→ **Activity**
From the first line to the last, write out the data below exactly.

→ **Provided data**

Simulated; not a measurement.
{"formula": "EuAg5In", "space_group": "Pnma", "property": "Bader charges", "method": {"name": "r²SCAN, with Bader's analysis of the density", "program": "our DFT code", "known_error": "In our tests on over 100 crystals, our DFT code's and VASP's mean charges of an element differed by 0.01 e in the median, and by about 0.3 e at most, in perchlorates, where our DFT code's match a calculation with all the electrons."}, "notes": ["Sites are numbered by element in the order of the structure's list, and are given only where an element's atoms differ by 0.05 e or more.", "A Bader charge is not an oxidation state: in a salt it's usually smaller, and in an alloy it also counts how the atoms share the space.", "Our own script averages the atoms' charges, and gives any maximum of the density on a bond between two like atoms of a non-metal or metalloid to those atoms.", "Electrons between the atoms, as in an electride, count as an atom's unless the density has a maximum there.", "The remaining notes are on the crystal's structure and ground state.", "r²SCAN puts Eu's filled 4f levels too high, which narrows the gap of a compound of divalent Eu or closes it, and its volume can be 5% too small.", "r²SCAN can choose the wrong magnetic order in a metal."], "caution": "The crystal's structure or ground state is in some doubt; see the notes after the results.", "values": {"mean_charges_e": {"Eu": 1.36, "Ag": -0.3, "In": 0.14}, "charges_of_unlike_sites_e": {"Ag1": -0.32, "Ag2": -0.25, "Ag3": -0.4, "Ag4": -0.26}, "mean_basin_volumes_Å3": {"Eu": 20.9, "Ag": 20.5, "In": 22.9}}, "structure": {"cell": {"a": 9.091, "b": 5.659, "c": 11.372}, "sites": [["Eu", "4c", 0.241, 0.25, 0.0593], ["Ag", "4c", 0.0966, 0.25, 0.5194], ["Ag", "4c", 0.1815, 0.25, 0.7596], ["Ag", "4c", 0.4304, 0.25, 0.5887], ["Ag", "8d", 0.0657, 0.0062, 0.307], ["In", "4c", 0.3537, 0.25, 0.3536]], "relaxed_in": "r²SCAN", "starting_structure": "a measured one from the Crystallography Open Database"}, "ground_state": {"method": "r²SCAN", "program": "our DFT code", "energy_above_hull_meV_per_atom": 0, "magnetic_order": "antiferromagnetic", "kind_of_order_is_decided_in_this_method": false}, "notes_on_the_results": {"notes": ["The remaining notes are on the crystal's structure and ground state.", "The magnetic order is undecided, since the lowest states are too close to rank with confidence."]}, "run_times": {"this_property": ["Our DFT code, r²SCAN single point with Bader charges (28 atoms, 144 k-points, spin-polarised): 14 min on 16 vCPUs (Intel Xeon)."]}}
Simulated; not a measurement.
{"formula": "Ti2AlC", "space_group": "P6_3/mmc", "property": "electric field gradients and quadrupole couplings", "method": {"name": "r²SCAN", "program": "dft", "known_error": "In our tests on 74 crystals, 83 quadrupole couplings of various elements lay typically 10% from the measured ones, and within 25% four times in five, though small ones can be far off."}, "notes": ["The gradients are for atoms at rest. Vzz is the tensor's principal value of largest size. A coupling is the size of eQVzz/h, for the isotope's tabulated quadrupole moment Q (Stone, IAEA, INDC(NDS)-0833, 2021)."], "caution": "Some of these results are doubtful; see the notes after them.", "values": {"sites": {"Ti": {"Vzz_1e21_V_per_m2": 2.44, "asymmetry": 0.0, "isotope": "49Ti", "quadrupole_coupling_size_MHz": 14.5, "highest_NQR_line_MHz": 3.12}, "Al": {"Vzz_1e21_V_per_m2": -4.51, "asymmetry": 0.0, "Vzz_axis": "along c", "isotope": "27Al", "quadrupole_coupling_size_MHz": 16.0, "highest_NQR_line_MHz": 4.8}, "C": {"Vzz_1e21_V_per_m2": 0.31, "asymmetry": 0.0}}}, "structure": {"cell": {"a": 3.055, "c": 13.717}, "sites": [["Ti", "4f", "1/3", "2/3", 0.5834], ["Al", "2c", "1/3", "2/3", 0.25], ["C", "2a", 0, 0, 0]], "relaxed_in": "r²SCAN", "starting_structure": "a calculated one from the Materials Project"}, "ground_state": {"method": "r²SCAN", "program": "dft", "energy_above_hull_meV_per_atom": 0, "magnetic_order": "none"}, "notes_on_the_results": {"notes": ["By Löwdin's projections, Al's p orbital along the axis of Vzz holds 1.06 electrons, and the two across it 0.69 each on average. These counts move charge from anions to cations, so they compare only between sites with like neighbours, and to about 0.03 electron. They can explain a change of tens of percent in a gradient, but no smaller one.", "At Ti and C, a coarser mesh of k-points may change the gradient by up to a quarter, or by 0.04 × 10²¹ V/m² where it is small."]}, "run_times": {"this_property": ["r²SCAN single point with electric field gradients (8 atoms, 4,374 k-points): 8 s on 16 vCPUs (AMD EPYC).", "r²SCAN single point with electric field gradients (8 atoms, 2,205 k-points): 19 s on 4 vCPUs (AMD EPYC).", "r²SCAN single point (8 atoms, 1,024 k-points): 7 s on 4 vCPUs (AMD EPYC).", "Together these used 3.9 vCPU-minutes."]}}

→ **The answer**
Simulated; not a measurement.
{"formula": "EuAg5In", "space_group": "Pnma", "property": "Bader charges", "method": {"name": "r²SCAN, with Bader's analysis of the density", "program": "our DFT code", "known_error": "In our tests on over 100 crystals, our DFT code's and VASP's mean charges of an element differed by 0.01 e in the median, and by about 0.3 e at most, in perchlorates, where our DFT code's match a calculation with all the electrons."}, "notes": ["Sites are numbered by element in the order of the structure's list, and are given only where an element's atoms differ by 0.05 e or more.", "A Bader charge is not an oxidation state: in a salt it's usually smaller, and in an alloy it also counts how the atoms share the space.", "Our own script averages the atoms' charges, and gives any maximum of the density on a bond between two like atoms of a non-metal or metalloid to those atoms.", "Electrons between the atoms, as in an electride, count as an atom's unless the density has a maximum there.", "The remaining notes are on the crystal's structure and ground state.", "r²SCAN puts Eu's filled 4f levels too high, which narrows the gap of a compound of divalent Eu or closes it, and its volume can be 5% too small.", "r²SCAN can choose the wrong magnetic order in a metal."], "caution": "The crystal's structure or ground state is in some doubt; see the notes after the results.", "values": {"mean_charges_e": {"Eu": 1.36, "Ag": -0.3, "In": 0.14}, "charges_of_unlike_sites_e": {"Ag1": -0.32, "Ag2": -0.25, "Ag3": -0.4, "Ag4": -0.26}, "mean_basin_volumes_Å3": {"Eu": 20.9, "Ag": 20.5, "In": 22.9}}, "structure": {"cell": {"a": 9.091, "b": 5.659, "c": 11.372}, "sites": [["Eu", "4c", 0.241, 0.25, 0.0593], ["Ag", "4c", 0.0966, 0.25, 0.5194], ["Ag", "4c", 0.1815, 0.25, 0.7596], ["Ag", "4c", 0.4304, 0.25, 0.5887], ["Ag", "8d", 0.0657, 0.0062, 0.307], ["In", "4c", 0.3537, 0.25, 0.3536]], "relaxed_in": "r²SCAN", "starting_structure": "a measured one from the Crystallography Open Database"}, "ground_state": {"method": "r²SCAN", "program": "our DFT code", "energy_above_hull_meV_per_atom": 0, "magnetic_order": "antiferromagnetic", "kind_of_order_is_decided_in_this_method": false}, "notes_on_the_results": {"notes": ["The remaining notes are on the crystal's structure and ground state.", "The magnetic order is undecided, since the lowest states are too close to rank with confidence."]}, "run_times": {"this_property": ["Our DFT code, r²SCAN single point with Bader charges (28 atoms, 144 k-points, spin-polarised): 14 min on 16 vCPUs (Intel Xeon)."]}}
Simulated; not a measurement.
{"formula": "Ti2AlC", "space_group": "P6_3/mmc", "property": "electric field gradients and quadrupole couplings", "method": {"name": "r²SCAN", "program": "dft", "known_error": "In our tests on 74 crystals, 83 quadrupole couplings of various elements lay typically 10% from the measured ones, and within 25% four times in five, though small ones can be far off."}, "notes": ["The gradients are for atoms at rest. Vzz is the tensor's principal value of largest size. A coupling is the size of eQVzz/h, for the isotope's tabulated quadrupole moment Q (Stone, IAEA, INDC(NDS)-0833, 2021)."], "caution": "Some of these results are doubtful; see the notes after them.", "values": {"sites": {"Ti": {"Vzz_1e21_V_per_m2": 2.44, "asymmetry": 0.0, "isotope": "49Ti", "quadrupole_coupling_size_MHz": 14.5, "highest_NQR_line_MHz": 3.12}, "Al": {"Vzz_1e21_V_per_m2": -4.51, "asymmetry": 0.0, "Vzz_axis": "along c", "isotope": "27Al", "quadrupole_coupling_size_MHz": 16.0, "highest_NQR_line_MHz": 4.8}, "C": {"Vzz_1e21_V_per_m2": 0.31, "asymmetry": 0.0}}}, "structure": {"cell": {"a": 3.055, "c": 13.717}, "sites": [["Ti", "4f", "1/3", "2/3", 0.5834], ["Al", "2c", "1/3", "2/3", 0.25], ["C", "2a", 0, 0, 0]], "relaxed_in": "r²SCAN", "starting_structure": "a calculated one from the Materials Project"}, "ground_state": {"method": "r²SCAN", "program": "dft", "energy_above_hull_meV_per_atom": 0, "magnetic_order": "none"}, "notes_on_the_results": {"notes": ["By Löwdin's projections, Al's p orbital along the axis of Vzz holds 1.06 electrons, and the two across it 0.69 each on average. These counts move charge from anions to cations, so they compare only between sites with like neighbours, and to about 0.03 electron. They can explain a change of tens of percent in a gradient, but no smaller one.", "At Ti and C, a coarser mesh of k-points may change the gradient by up to a quarter, or by 0.04 × 10²¹ V/m² where it is small."]}, "run_times": {"this_property": ["r²SCAN single point with electric field gradients (8 atoms, 4,374 k-points): 8 s on 16 vCPUs (AMD EPYC).", "r²SCAN single point with electric field gradients (8 atoms, 2,205 k-points): 19 s on 4 vCPUs (AMD EPYC).", "r²SCAN single point (8 atoms, 1,024 k-points): 7 s on 4 vCPUs (AMD EPYC).", "Together these used 3.9 vCPU-minutes."]}}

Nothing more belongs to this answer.